#### Your task
According to the post about building InterCaribbean, which module holds the SQLite schema, upserts and queries?

Post

Building InterCaribbean: A Caribbean News & Stock Market Aggregator

Building InterCaribbean: A Caribbean News & Stock Market Aggregator

What is InterCaribbean?

InterCaribbean is a web application I built that aggregates financial, political, and energy news from across the Caribbean, alongside live stock market data from six Caribbean stock exchanges. It is live at intercaribbeanapps.com.

The core problem I was trying to solve: there is no single place to go for Caribbean financial news and stock data. If you want to follow the TTSE (Trinidad & Tobago Stock Exchange), check the JSE (Jamaica), see what is happening with energy in T&T, and read regional business news all at once, you are bouncing between a dozen different websites. I wanted to fix that.


The Stack

LayerTechnology
Backend APIPython, FastAPI
DatabaseSQLite (WAL mode)
Scrapingrequests, BeautifulSoup, feedparser, Playwright
SchedulingAPScheduler
MonitoringSentry
FrontendVanilla JavaScript (SPA)
ContainerisationDocker
DeploymentRailway

I deliberately kept the stack lean. No ORMs, no message queues, no Redis, just a FastAPI app, a SQLite file, and a set of scraper modules. The architecture tool I ran on the project flagged the file sizes as something to watch, and I agree: as the project grows, the scraper files in particular will likely need to be split out. But for the current scope, keeping everything flat and readable was the right call.


Architecture Overview

The project is four Python modules, each with a clear responsibility:

1
2
3
4
5
main.py      — FastAPI app, routing, caching, scheduler setup
scraper.py   — News scraping (RSS + HTML), relevance filtering, classification
stocks.py    — Stock market scraping (6 exchanges), sentiment analysis
database.py  — SQLite schema, upserts, queries
static/      — SPA frontend (HTML, CSS, JS)

The News Scraper

14 Sources Across 8 Territories

The scraper pulls from 14 news outlets covering Trinidad & Tobago, Jamaica, Barbados, Guyana, St. Lucia, St. Vincent, and the broader Caribbean region. Each source is defined as a configuration object:

1
2
3
4
5
6
7
8
9
10
11
{
    "id": "newsday",
    "name": "Newsday TT",
    "color": "#1a3a6e",
    "country": "TT",
    "scrape_type": "rss",
    "rss_urls": [
        "https://newsday.co.tt/category/business/feed/",
        "https://newsday.co.tt/feed/",
    ],
}

Two scrape strategies exist: RSS (for most sources) and custom HTML (for sources that do not offer RSS or whose feeds are unreliable).

#### Information supplied
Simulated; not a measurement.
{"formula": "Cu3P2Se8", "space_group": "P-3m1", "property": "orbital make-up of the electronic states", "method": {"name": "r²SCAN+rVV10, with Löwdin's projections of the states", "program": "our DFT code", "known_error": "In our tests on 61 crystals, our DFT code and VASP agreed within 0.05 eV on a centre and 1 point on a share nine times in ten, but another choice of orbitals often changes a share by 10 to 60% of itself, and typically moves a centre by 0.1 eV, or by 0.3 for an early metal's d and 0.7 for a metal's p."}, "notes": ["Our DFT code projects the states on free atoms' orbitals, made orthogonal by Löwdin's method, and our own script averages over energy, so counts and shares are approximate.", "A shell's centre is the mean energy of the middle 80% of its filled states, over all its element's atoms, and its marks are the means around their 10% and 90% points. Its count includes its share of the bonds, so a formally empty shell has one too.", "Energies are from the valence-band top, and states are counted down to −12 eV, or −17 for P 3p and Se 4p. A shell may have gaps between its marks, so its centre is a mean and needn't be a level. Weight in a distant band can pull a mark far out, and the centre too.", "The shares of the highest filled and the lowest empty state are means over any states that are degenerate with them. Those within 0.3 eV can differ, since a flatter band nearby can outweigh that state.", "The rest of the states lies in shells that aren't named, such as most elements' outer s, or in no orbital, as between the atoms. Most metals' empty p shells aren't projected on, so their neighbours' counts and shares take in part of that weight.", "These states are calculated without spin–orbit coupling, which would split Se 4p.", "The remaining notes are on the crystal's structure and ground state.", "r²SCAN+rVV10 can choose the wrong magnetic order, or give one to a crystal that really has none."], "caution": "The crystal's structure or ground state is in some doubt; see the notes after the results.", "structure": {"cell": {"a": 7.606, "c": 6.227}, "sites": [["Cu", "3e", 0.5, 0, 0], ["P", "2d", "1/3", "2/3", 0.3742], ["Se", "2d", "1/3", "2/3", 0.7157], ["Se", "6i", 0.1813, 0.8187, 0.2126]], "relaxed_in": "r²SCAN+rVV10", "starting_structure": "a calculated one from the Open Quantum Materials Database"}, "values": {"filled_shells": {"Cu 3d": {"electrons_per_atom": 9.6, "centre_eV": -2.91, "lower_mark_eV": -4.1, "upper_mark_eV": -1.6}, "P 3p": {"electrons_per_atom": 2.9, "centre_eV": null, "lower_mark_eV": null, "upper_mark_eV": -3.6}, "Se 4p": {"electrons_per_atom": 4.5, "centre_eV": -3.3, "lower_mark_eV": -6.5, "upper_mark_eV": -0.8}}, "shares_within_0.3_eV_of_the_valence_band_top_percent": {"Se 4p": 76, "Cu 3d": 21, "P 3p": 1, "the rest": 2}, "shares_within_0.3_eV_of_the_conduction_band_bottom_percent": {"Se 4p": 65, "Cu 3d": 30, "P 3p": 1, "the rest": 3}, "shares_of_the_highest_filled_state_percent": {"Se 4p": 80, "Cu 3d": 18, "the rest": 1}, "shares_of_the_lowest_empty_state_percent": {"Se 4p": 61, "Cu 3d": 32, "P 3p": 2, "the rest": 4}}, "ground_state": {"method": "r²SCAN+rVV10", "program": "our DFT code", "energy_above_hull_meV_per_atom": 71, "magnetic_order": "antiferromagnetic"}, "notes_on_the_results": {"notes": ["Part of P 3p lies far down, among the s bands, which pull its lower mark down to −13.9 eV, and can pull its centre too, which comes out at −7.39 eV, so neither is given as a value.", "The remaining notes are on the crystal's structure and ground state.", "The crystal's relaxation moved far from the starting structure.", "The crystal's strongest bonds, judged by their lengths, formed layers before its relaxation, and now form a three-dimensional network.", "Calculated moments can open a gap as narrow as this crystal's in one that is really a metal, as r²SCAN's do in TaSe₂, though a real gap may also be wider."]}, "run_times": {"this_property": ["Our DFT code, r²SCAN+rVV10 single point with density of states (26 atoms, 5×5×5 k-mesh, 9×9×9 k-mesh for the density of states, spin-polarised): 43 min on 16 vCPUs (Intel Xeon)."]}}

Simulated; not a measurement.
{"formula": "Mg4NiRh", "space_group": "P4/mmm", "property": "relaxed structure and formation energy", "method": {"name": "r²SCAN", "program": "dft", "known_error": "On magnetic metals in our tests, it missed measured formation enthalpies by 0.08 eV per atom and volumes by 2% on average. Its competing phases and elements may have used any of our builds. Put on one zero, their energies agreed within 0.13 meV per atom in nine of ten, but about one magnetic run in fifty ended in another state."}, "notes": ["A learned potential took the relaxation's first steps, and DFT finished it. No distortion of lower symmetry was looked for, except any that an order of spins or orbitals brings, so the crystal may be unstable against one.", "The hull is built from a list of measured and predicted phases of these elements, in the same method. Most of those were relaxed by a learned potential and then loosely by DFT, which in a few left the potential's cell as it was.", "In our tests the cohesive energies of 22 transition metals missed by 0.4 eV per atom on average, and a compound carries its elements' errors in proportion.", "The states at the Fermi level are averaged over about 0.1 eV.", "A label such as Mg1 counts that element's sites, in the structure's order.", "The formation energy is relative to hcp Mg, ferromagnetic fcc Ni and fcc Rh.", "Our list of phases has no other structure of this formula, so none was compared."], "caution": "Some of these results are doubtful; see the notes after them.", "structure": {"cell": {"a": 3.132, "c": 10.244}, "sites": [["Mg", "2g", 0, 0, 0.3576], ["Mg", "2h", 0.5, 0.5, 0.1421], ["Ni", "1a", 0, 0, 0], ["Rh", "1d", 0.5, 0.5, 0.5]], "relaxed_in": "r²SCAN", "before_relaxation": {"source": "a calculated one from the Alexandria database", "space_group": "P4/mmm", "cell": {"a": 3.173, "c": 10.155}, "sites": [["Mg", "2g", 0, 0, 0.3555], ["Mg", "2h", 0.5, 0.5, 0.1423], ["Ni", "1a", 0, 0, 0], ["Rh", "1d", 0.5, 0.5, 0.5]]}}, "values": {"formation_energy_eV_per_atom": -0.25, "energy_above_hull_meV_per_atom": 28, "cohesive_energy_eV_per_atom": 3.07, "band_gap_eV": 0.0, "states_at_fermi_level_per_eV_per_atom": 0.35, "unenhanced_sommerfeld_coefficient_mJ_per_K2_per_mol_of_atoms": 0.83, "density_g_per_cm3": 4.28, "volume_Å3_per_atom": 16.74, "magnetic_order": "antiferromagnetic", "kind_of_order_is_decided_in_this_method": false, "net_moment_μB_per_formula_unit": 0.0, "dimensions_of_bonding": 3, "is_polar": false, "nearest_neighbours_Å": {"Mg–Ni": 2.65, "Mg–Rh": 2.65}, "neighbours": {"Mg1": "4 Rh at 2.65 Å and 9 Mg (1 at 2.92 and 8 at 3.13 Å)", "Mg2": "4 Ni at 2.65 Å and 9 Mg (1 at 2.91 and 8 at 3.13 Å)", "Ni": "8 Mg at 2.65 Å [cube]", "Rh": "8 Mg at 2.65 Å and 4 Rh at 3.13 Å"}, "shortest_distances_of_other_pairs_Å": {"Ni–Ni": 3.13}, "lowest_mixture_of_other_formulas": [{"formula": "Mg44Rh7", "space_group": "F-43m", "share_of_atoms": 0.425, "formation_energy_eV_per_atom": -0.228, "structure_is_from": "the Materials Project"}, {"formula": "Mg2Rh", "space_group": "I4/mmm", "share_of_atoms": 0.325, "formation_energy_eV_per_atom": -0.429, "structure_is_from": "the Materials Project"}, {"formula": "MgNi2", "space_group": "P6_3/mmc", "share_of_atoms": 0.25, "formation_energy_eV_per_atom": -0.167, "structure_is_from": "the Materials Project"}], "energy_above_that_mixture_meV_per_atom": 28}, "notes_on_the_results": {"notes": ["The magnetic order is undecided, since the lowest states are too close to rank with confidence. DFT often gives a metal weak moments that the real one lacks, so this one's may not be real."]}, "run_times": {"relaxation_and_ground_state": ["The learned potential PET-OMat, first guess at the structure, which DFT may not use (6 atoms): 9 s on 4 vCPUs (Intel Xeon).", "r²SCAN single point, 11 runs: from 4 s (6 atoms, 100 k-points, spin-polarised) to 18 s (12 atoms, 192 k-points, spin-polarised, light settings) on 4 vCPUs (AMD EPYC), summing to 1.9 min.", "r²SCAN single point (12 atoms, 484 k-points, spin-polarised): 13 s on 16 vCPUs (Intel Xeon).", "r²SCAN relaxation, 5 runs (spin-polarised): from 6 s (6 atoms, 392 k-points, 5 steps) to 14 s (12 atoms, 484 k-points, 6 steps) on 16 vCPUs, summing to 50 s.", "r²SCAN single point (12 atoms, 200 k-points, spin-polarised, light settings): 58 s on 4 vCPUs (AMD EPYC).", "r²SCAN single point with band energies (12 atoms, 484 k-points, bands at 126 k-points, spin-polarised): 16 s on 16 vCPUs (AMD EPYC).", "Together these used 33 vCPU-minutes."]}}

---

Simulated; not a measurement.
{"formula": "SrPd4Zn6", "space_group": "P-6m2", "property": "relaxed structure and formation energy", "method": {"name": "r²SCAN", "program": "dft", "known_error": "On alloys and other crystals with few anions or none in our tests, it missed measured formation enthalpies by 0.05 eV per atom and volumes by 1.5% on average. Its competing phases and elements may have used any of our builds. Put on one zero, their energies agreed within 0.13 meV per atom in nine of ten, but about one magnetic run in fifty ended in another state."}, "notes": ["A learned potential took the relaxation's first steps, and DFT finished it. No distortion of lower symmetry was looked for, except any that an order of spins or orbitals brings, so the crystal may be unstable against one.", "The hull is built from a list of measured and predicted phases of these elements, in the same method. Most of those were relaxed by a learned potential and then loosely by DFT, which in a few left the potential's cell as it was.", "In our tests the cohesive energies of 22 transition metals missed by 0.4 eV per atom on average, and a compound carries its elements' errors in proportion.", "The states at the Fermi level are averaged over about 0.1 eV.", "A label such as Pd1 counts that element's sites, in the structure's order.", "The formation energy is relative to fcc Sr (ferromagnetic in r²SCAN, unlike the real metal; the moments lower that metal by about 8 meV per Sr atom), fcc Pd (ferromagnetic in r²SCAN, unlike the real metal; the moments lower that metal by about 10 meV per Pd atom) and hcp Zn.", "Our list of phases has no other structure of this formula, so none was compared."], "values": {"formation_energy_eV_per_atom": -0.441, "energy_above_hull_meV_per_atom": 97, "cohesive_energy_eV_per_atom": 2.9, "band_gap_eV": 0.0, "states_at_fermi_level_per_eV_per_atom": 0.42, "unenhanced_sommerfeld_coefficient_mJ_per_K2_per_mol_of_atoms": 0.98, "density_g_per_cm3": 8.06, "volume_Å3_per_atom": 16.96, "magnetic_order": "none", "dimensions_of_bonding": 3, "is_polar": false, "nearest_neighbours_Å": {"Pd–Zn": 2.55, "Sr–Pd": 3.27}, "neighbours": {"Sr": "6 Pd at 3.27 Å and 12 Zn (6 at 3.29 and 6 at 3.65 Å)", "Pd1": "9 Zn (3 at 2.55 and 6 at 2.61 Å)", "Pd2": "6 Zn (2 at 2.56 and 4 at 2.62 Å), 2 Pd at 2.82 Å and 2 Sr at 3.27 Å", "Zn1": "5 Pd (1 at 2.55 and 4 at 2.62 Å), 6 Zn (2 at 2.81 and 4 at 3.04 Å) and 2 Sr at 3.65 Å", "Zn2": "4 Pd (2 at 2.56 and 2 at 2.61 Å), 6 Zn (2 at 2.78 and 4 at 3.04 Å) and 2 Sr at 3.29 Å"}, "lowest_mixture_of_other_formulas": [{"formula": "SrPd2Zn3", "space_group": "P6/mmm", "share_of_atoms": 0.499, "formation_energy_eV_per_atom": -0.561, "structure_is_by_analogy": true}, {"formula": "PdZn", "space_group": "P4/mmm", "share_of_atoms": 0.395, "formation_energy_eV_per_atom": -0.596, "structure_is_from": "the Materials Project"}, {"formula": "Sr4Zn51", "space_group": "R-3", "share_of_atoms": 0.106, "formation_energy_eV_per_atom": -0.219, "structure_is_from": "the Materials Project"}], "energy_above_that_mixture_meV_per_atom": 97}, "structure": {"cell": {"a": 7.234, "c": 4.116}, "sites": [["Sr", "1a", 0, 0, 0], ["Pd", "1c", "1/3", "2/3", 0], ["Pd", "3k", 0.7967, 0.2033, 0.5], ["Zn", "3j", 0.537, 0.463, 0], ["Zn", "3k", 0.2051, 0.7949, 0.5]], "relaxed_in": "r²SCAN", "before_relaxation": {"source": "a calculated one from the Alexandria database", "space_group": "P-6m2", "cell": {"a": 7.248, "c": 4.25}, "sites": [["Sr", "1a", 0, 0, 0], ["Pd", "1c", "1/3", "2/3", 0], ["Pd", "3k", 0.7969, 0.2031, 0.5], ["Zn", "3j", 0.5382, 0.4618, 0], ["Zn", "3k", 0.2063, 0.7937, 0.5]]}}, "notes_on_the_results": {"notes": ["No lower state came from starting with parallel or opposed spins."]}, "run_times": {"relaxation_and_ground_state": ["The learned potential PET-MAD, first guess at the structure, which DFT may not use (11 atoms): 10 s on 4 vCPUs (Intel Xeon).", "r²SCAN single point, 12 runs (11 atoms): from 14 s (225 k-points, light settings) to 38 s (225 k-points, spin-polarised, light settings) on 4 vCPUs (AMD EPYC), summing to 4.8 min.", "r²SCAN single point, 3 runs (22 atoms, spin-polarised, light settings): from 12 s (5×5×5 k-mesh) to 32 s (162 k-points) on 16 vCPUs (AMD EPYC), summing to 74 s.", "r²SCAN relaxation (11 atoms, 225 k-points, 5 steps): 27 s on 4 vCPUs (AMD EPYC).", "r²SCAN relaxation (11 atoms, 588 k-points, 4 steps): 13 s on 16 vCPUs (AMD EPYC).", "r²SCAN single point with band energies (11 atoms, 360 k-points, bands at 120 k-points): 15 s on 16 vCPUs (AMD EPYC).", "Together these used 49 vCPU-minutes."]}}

#### Solution for this problem
database.py